▸ **PROBLEM**
Retype all of the data shown below, keeping every character the same.

▸ **DATASET EXTRACT**

################

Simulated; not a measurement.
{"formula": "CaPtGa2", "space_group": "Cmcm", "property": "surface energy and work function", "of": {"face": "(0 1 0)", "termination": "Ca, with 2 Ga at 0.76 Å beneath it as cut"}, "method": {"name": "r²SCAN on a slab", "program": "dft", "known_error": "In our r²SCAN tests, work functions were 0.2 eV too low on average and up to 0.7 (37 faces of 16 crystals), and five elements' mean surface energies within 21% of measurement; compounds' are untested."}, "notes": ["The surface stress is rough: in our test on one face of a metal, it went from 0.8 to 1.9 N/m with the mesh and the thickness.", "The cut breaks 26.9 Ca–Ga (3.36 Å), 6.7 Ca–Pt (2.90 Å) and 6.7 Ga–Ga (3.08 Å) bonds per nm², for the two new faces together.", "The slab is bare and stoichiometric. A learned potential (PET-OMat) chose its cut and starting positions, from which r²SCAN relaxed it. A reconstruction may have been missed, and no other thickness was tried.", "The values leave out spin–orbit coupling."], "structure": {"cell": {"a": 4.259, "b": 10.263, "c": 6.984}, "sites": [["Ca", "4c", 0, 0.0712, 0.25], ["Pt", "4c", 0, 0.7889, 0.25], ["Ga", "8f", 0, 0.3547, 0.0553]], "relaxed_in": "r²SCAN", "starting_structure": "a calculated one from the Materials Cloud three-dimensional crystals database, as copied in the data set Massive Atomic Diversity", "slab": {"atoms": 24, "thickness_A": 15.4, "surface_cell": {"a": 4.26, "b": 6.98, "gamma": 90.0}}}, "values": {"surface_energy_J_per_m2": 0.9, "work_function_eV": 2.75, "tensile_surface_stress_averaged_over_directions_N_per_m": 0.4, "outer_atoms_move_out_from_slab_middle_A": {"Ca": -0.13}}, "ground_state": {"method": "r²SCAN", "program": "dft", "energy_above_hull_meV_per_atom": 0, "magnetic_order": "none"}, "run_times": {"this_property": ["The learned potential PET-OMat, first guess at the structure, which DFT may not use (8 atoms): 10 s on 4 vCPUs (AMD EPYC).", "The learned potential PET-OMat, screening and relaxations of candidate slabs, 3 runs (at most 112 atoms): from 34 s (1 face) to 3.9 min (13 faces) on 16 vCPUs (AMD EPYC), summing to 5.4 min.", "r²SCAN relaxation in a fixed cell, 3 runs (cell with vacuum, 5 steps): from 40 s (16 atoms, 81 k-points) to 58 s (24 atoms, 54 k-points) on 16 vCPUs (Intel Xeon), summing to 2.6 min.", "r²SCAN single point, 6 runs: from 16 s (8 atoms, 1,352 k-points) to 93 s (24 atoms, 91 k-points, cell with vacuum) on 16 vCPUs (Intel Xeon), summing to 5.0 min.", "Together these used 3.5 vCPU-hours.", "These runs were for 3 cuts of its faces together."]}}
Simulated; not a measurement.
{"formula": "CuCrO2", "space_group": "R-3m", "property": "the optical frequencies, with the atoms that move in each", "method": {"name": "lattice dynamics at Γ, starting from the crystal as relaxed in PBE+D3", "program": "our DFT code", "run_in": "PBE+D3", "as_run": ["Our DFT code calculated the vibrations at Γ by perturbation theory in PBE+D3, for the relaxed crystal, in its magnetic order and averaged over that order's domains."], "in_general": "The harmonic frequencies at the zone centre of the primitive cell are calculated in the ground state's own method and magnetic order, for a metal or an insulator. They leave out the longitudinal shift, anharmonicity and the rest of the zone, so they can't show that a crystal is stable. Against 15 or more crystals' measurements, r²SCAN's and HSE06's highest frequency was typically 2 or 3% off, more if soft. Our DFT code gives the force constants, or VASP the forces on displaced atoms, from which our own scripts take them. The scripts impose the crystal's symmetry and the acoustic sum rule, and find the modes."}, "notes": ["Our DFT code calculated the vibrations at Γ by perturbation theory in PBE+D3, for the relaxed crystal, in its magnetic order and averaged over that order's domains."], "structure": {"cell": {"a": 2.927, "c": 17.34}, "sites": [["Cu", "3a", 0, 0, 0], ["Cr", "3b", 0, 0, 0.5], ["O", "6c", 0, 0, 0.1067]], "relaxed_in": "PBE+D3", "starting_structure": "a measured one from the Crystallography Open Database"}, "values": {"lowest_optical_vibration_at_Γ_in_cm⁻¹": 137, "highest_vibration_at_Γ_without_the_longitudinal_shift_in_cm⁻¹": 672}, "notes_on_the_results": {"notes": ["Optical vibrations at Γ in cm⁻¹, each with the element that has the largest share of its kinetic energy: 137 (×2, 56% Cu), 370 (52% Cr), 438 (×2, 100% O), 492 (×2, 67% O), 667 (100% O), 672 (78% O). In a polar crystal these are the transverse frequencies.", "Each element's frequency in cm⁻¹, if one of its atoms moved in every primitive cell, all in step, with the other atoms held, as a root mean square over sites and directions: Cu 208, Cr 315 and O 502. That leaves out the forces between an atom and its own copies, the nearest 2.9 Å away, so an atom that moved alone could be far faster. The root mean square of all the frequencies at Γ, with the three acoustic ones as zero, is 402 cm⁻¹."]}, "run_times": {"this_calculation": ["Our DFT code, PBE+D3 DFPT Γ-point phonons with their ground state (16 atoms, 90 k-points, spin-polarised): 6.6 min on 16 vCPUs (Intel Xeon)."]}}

################

▸ **TASK OUTPUT**
Simulated; not a measurement.
{"formula": "CaPtGa2", "space_group": "Cmcm", "property": "surface energy and work function", "of": {"face": "(0 1 0)", "termination": "Ca, with 2 Ga at 0.76 Å beneath it as cut"}, "method": {"name": "r²SCAN on a slab", "program": "dft", "known_error": "In our r²SCAN tests, work functions were 0.2 eV too low on average and up to 0.7 (37 faces of 16 crystals), and five elements' mean surface energies within 21% of measurement; compounds' are untested."}, "notes": ["The surface stress is rough: in our test on one face of a metal, it went from 0.8 to 1.9 N/m with the mesh and the thickness.", "The cut breaks 26.9 Ca–Ga (3.36 Å), 6.7 Ca–Pt (2.90 Å) and 6.7 Ga–Ga (3.08 Å) bonds per nm², for the two new faces together.", "The slab is bare and stoichiometric. A learned potential (PET-OMat) chose its cut and starting positions, from which r²SCAN relaxed it. A reconstruction may have been missed, and no other thickness was tried.", "The values leave out spin–orbit coupling."], "structure": {"cell": {"a": 4.259, "b": 10.263, "c": 6.984}, "sites": [["Ca", "4c", 0, 0.0712, 0.25], ["Pt", "4c", 0, 0.7889, 0.25], ["Ga", "8f", 0, 0.3547, 0.0553]], "relaxed_in": "r²SCAN", "starting_structure": "a calculated one from the Materials Cloud three-dimensional crystals database, as copied in the data set Massive Atomic Diversity", "slab": {"atoms": 24, "thickness_A": 15.4, "surface_cell": {"a": 4.26, "b": 6.98, "gamma": 90.0}}}, "values": {"surface_energy_J_per_m2": 0.9, "work_function_eV": 2.75, "tensile_surface_stress_averaged_over_directions_N_per_m": 0.4, "outer_atoms_move_out_from_slab_middle_A": {"Ca": -0.13}}, "ground_state": {"method": "r²SCAN", "program": "dft", "energy_above_hull_meV_per_atom": 0, "magnetic_order": "none"}, "run_times": {"this_property": ["The learned potential PET-OMat, first guess at the structure, which DFT may not use (8 atoms): 10 s on 4 vCPUs (AMD EPYC).", "The learned potential PET-OMat, screening and relaxations of candidate slabs, 3 runs (at most 112 atoms): from 34 s (1 face) to 3.9 min (13 faces) on 16 vCPUs (AMD EPYC), summing to 5.4 min.", "r²SCAN relaxation in a fixed cell, 3 runs (cell with vacuum, 5 steps): from 40 s (16 atoms, 81 k-points) to 58 s (24 atoms, 54 k-points) on 16 vCPUs (Intel Xeon), summing to 2.6 min.", "r²SCAN single point, 6 runs: from 16 s (8 atoms, 1,352 k-points) to 93 s (24 atoms, 91 k-points, cell with vacuum) on 16 vCPUs (Intel Xeon), summing to 5.0 min.", "Together these used 3.5 vCPU-hours.", "These runs were for 3 cuts of its faces together."]}}
Simulated; not a measurement.
{"formula": "CuCrO2", "space_group": "R-3m", "property": "the optical frequencies, with the atoms that move in each", "method": {"name": "lattice dynamics at Γ, starting from the crystal as relaxed in PBE+D3", "program": "our DFT code", "run_in": "PBE+D3", "as_run": ["Our DFT code calculated the vibrations at Γ by perturbation theory in PBE+D3, for the relaxed crystal, in its magnetic order and averaged over that order's domains."], "in_general": "The harmonic frequencies at the zone centre of the primitive cell are calculated in the ground state's own method and magnetic order, for a metal or an insulator. They leave out the longitudinal shift, anharmonicity and the rest of the zone, so they can't show that a crystal is stable. Against 15 or more crystals' measurements, r²SCAN's and HSE06's highest frequency was typically 2 or 3% off, more if soft. Our DFT code gives the force constants, or VASP the forces on displaced atoms, from which our own scripts take them. The scripts impose the crystal's symmetry and the acoustic sum rule, and find the modes."}, "notes": ["Our DFT code calculated the vibrations at Γ by perturbation theory in PBE+D3, for the relaxed crystal, in its magnetic order and averaged over that order's domains."], "structure": {"cell": {"a": 2.927, "c": 17.34}, "sites": [["Cu", "3a", 0, 0, 0], ["Cr", "3b", 0, 0, 0.5], ["O", "6c", 0, 0, 0.1067]], "relaxed_in": "PBE+D3", "starting_structure": "a measured one from the Crystallography Open Database"}, "values": {"lowest_optical_vibration_at_Γ_in_cm⁻¹": 137, "highest_vibration_at_Γ_without_the_longitudinal_shift_in_cm⁻¹": 672}, "notes_on_the_results": {"notes": ["Optical vibrations at Γ in cm⁻¹, each with the element that has the largest share of its kinetic energy: 137 (×2, 56% Cu), 370 (52% Cr), 438 (×2, 100% O), 492 (×2, 67% O), 667 (100% O), 672 (78% O). In a polar crystal these are the transverse frequencies.", "Each element's frequency in cm⁻¹, if one of its atoms moved in every primitive cell, all in step, with the other atoms held, as a root mean square over sites and directions: Cu 208, Cr 315 and O 502. That leaves out the forces between an atom and its own copies, the nearest 2.9 Å away, so an atom that moved alone could be far faster. The root mean square of all the frequencies at Γ, with the three acoustic ones as zero, is 402 cm⁻¹."]}, "run_times": {"this_calculation": ["Our DFT code, PBE+D3 DFPT Γ-point phonons with their ground state (16 atoms, 90 k-points, spin-polarised): 6.6 min on 16 vCPUs (Intel Xeon)."]}}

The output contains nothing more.